Multiplier Madness vs Laffer Lunacy: a guide to Trussonomics
There was no particular element in the mini-budget—no tax cut or spending increase—that caused bond yields to soar and the pound to plummet in value. Rather, it was the totality of all these policies, which together seem to put the ratio of national debt to income on a permanently rising trajectory. This indicated to both the currency and bond markets that this government had abandoned the traditional conservative value of fiscal rectitude.
First was the decision to cap energy prices, creating an unlimited liability on the Treasury whose cost may ultimately exceed one hundred billion pounds. It would have been far more efficient, and indeed ideologically consistent, to allow prices to rise to reflect the growing scarcity of energy, and encourage conservation of a suddenly limited resource. The motivation for adopting what was, after all, the Labour Party’s plan was to prevent a spike in headline inflation. Some measure of temporary assistance to the neediest would have been far cheaper, and reduced the chance of shortages and rationing.
By contrast, all the tax cuts originally proposed were consistent with Truss and Kwarteng’s free-market sympathies, and should, as they claim, enhance growth over the medium term by incentivising work and investment. For example, lower taxes on capital income means more investment, and more investment means more capital. More capital means higher productivity, though the pace of improvement will decline over time as diminishing returns set in, unless the investment engenders greater innovation. So, yes, supply-side economics does work—to a degree. However, imagining that these tax cuts will pay for themselves is a species of magical thinking akin to the way the left typically justifies its desire for unlimited government spending using a bastardised version of Keynesian economic theory.
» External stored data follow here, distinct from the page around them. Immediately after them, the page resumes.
Compound  Space group  Method  vL [km/s]  S-wave velocity VS [km/s]  TD [K]  experimental value
thiospinel CuV2S4  -  BLYP  5.71  2.98  378  -
fcc Au  -  revPBE  2.89  0.968  123  longitudinal speed of sound = 3100 m/s, transverse speed of sound = 1200 m/s (293 K, hard drawn), Debye temperature = 165 K (fcc, 0 K, calorimetric)
YNiGe3  Cmmm, No. 65  PBE+D3  5.28  3.09  391  Debye temperature = 236 K (from the heat capacity, on a single crystal)
Li2Pd3B  P4332, No. 212  revPBE  4.61  2.04  285  Debye temperature = 221 K (cubic P4_332, calorimetric)
villiaumite (NaF)  -  vdW-DF-cx  5.60  3.38  474  longitudinal speed of sound = 5.67 km/s (298 K), transverse speed of sound = 3.34 km/s (rock salt, polycrystal), Debye temperature = 492 K (NaCl structure, from elastic constants, near 0 K)
α-Ge  -  OFR2  5.03  3.19  368  longitudinal speed of sound = 5400 m/s, transverse speed of sound = 3.1 km/s (293 K), Debye temperature = 370 K (diamond structure, approximate value)
rhombohedral Sb  -  MS2  3.71  2.22  224  longitudinal speed of sound = 3420 m/s, transverse speed of sound = 1800 m/s (α-As type), Debye temperature = 211 K (rhombohedral)
CdI2-type NiTe2  -  optB88-vdW  3.40  1.82  204  -
NdAlGe  I41md, No. 109  optB88-vdW  4.93  2.93  341  -
Al  Fm-3m  rVV10  6.67  3.42  448  longitudinal speed of sound = 6300 m/s, or 6.3 km/s (typical value), transverse speed of sound = 3.04 km/s (polycrystal, 295 K), Debye temperature = 428 K (referred to 0 K)
LaNi12B6  Cmc21  r²SCAN  6.59  3.60  552  -
YAuGe  P63mc, No. 186  RPBE  3.94  2.16  256  Debye temperature = 289 K (calorimetric, T^3 term of the low-temperature specific heat)
rock-salt VO  Fm-3m, No. 225  r²SCAN  7.47  4.16  616  Debye temperature = 614 K
rhombohedral Bi  R-3m, No. 166  r2SCAN+D3  2.40  1.31  126  longitudinal speed of sound = 2186 m/s, transverse speed of sound = 1.1 km/s (polycrystal, 293 K), Debye temperature = 119 K (low-temperature value)
rock-salt NaBr  Fm-3m  LDA  3.59  2.01  226  longitudinal speed of sound = 3.28 km/s (at 298 K), transverse speed of sound = 1.885 km/s (298 K), Debye temperature = 225 K (measured at about half the Debye temperature)
galena (PbS)  Fm-3m, No. 225  rev-vdW-DF2  3.63  2.06  220  longitudinal speed of sound = 4080 m/s (cubic, 298 K), transverse speed of sound = 1910 m/s (NaCl type), Debye temperature = 227 K (cubic, single crystal)
LiCa3OsO6  R-3c  PBE+D3  6.00  3.37  487  -
BaSn5  P6/mmm, No. 191  optB88-vdW  2.94  1.51  157  Debye temperature = 182.5 K (hexagonal, AlB2-derived variant, single crystal, calorimetric, relaxation heat capacity)
YCo3B2  P6/mmm  LAK  6.90  4.26  623  Debye temperature = 573 K (calorimetric, specific heat)
α-BeO  -  LDA  12.0  7.23  1264  longitudinal speed of sound = 12.157 km/s (wurtzite, 298 K, Hill average from single-crystal constants, ultrasonic pulse), transverse speed of sound = 7.279 km/s (wurtzite, 298 K, Hill average of single-crystal elastic constants, ultrasonic pulse), Debye temperature = 1173 K
fluorite-type LuH2  -  r²SCAN  4.45  2.67  400  Debye temperature = 361 K
Fe2As  P4/nmm  vdW-DF-cx  5.14  2.24  322  Debye temperature = 296 K (polycrystal, calorimetric, low-temperature specific heat)
CsCl-type PdIn  -  revPBE+D3  4.20  1.90  241  -
Y3Ga5O12  Ia-3d, No. 230  PBEsol  6.96  3.80  559  Debye temperature = 584.5 K (garnet)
Simulation summary

Calculations on AuNO2F6 (P2/m) (at 1 GPa) with r2SCAN+D3(BJ) yield a volume of 12.3 Å³ per atom.
Calculations on Cs2ThBr5I (I4mm, #107) (+0.8% strain applied along the [100] axis) with DFT (PBEsol) yield a volume of 40.1 Å³ per atom.
With r2SCAN50, we obtain for Ag2InAlS2Se2 (P1, #1) a volume of 24.2 Å³ per atom.
With r2SCAN meta-GGA, we obtain for B2 VRu (Pm-3m, #221) (+3% equibiaxial strain in (110)) a volume of 13.7 Å³ per atom. Experiment gives unstrained VRu (Pm-3m) a volume of 13.37 Å³/atom (diffraction).
Calculations on LiZrPdGa (F-43m) with TPSS yield a volume of 15.6 Å³ per atom.
With rev-vdW-DF2, we obtain for ScHf3Zr2 (P-62m, #189) a volume of 22.7 Å³ per atom.
With DFT (PBEsol), we obtain for YRu2AlSi (I4mm, #107) a volume of 17.0 Å³ per atom.
Calculations on VRu2Zn (Fm-3m, #225) (at p = 10 GPa) with HISS yield a volume of 12.5 Å³ per atom.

Within HSE, CdSb2S4 in C2/m is found to have a calculated band gap of 2.1 eV.

Rb2InAlF6 in No. 225 was studied in HSE, where its calculated band gap equals 5.2 eV.

wurtzite CdO in No. 186 was studied in HSE, where its calculated band gap equals 1.1 eV. Measurements on CdO (Fm-3m) find an optical gap of 2.2 eV.

KClO4 in No. 62 was studied in r²SCAN, where its calculated band gap equals 6.7 eV. Measurements on it find a band gap of 6.0 eV (approximate value).

Within DD-r²SCANH with spin-orbit coupling, Pb4La2O7 in P-1 is found to have a calculated band gap of 3.7 eV.

MgGa2SnN4 in No. 31 was studied in G0W0 with spin-orbit coupling, where its calculated band gap equals 2.9 eV.

Within r²SCAN, Pr6P5 in No. 12 (remark: 4f levels left out) is found to have a calculated band gap of 0.0 eV.

HfMoSb4 in Cm was studied in HSE, where its calculated band gap equals 0.0 eV.

Li2Ga2GeS6 in Fdd2 was studied in DD-RSH-CAM with spin-orbit coupling, where its calculated band gap equals 4.6 eV. As measured, it has a band gap of 3.36 eV (orthorhombic, approximate).

Within r²SCAN, Tb2MgGe2 in No. 127 (remark: 4f levels left out) is found to have a calculated band gap of 0.0 eV.

Within G0W0 with spin-orbit coupling, Sr3Ge2O7 in I4/mmm is found to have a calculated band gap of 4.0 eV.

Within HSE06+D3, Na6WN4 in No. 137 is found to have a calculated band gap of 2.7 eV.

SnBi in No. 119 was studied in r²SCAN+rVV10, where its calculated band gap equals 0.0 eV.

Sc4In2O9 in No. 2 was studied in HSE, where its calculated band gap equals 5.1 eV.

YAlTeO6 in No. 163 was studied in G0W0 with spin-orbit coupling, where its calculated band gap equals 6.6 eV.

Within DD-r²SCANH with spin-orbit coupling, chalcopyrite AgAlTe2 is found to have a calculated band gap of 2.2 eV. In experiments on it, the band gap is 2.27 eV.

NaInSn2 in No. 19 was studied in HSE, where its calculated band gap equals 0.6 eV.

HfZr2C2 in No. 15 was studied in r²SCAN, where its calculated band gap equals 0.0 eV.

Ag2HgGeTeSe3 in No. 8 was studied in HSE06 with spin-orbit coupling, where its calculated band gap equals 0.3 eV.

Within HSE, BaHo2PdO5 in P4/mbm (remark: 4f levels left out) is found to have a calculated band gap of 3.9 eV.

GeV2O6 in No. 2 was studied in r²SCAN+U, where its calculated band gap equals 0.5 eV.

Within r²SCAN, Fe8Ni in No. 139 is found to have a calculated band gap of 0.0 eV.

Ac2Be2O5 in C2/c was studied in HSE, where its calculated band gap equals 5.9 eV.

Tb2Se3 in Pnma was studied in r²SCAN (remark: 4f levels left out), where its calculated band gap equals 0.6 eV.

A little intellectual history is useful here. John Maynard Keynes was no socialist, but he did advocate robust government spending to offset any reduction in aggregate demand from the private sector during economic downturns and ameliorate the effects of the business cycle. There are strong reasons, based on both theory and empirical experience, to believe that such policies can stabilise economies. How well, and at what cost, remain hotly contested.
These ideas can be easily vulgarised to imply that higher government spending—on education, healthcare, infrastructure, even welfare (though oddly not defence)—is essentially costless. More spending means more demand, which leads to yet more output. Through a mechanism called the ‘fiscal multiplier’, each extra pound spent by the government not only pays for itself, but circulates through the economy and expands it still further. Focusing on demand while ignoring supply, this sort of thinking always sees Utopia as within reach. Call this multiplier madness.
The right-wing version is what I will call Laffer Curve lunacy. Like its left-wing equivalent, it too is tenuously based on solid (indeed, even more solid) theoretical grounds. Tax income at 100 per cent, and the revenue the government collects will quickly fall to zero as people lose all incentive to work. Lower the tax rate from 90 per cent to 80 per cent, and the economic activity being taxed will expand by more than enough to compensate for the lower share of income taken by the government. Yet this is only half the story. As Arthur Laffer himself explained in 1974 using the graph of a simple inverted parabola, a tax rate of zero also yields no revenue for the government; and raising the rate of tax from 10 per cent to 20 per cent may depress some economic activity and shrink the tax base, but still yield more tax revenue. In between, there is a rate of tax above which tax cuts more than pay for themselves, and below which tax cuts create deficits. In most instances, this parabola is a bit skewed to the right, so unless the tax rate is already very high—say 65 per cent —there is little chance of cutting taxes without the government’s revenue declining. That was the experience in the US in the 1980s after President Reagan’s tax cuts. The economy expanded, but the debt expanded faster still.
Two years of far too aggressive lockdown financed by profligate spending have left the UK government owing much more than it did before. The bill for this will need to be paid in higher interest rates, higher prices and lower real wages, or higher taxes. Or the new government could embrace lower public spending and shrink the welfare state. This might encourage some share of the nearly one quarter of working-age adults not currently in the workforce to start looking for a job. Better still, they might revisit the triple lock on pension increases to the elderly, which are paid for by young and far poorer wage earners. Radical though they may be, the Prime Minister and the Chancellor know there is little appetite within their own Tory Party for any of this. So instead they chose to do the easy thing: spend more and tax less—and hope that those who lend to the UK government will be swayed by bullish rhetoric.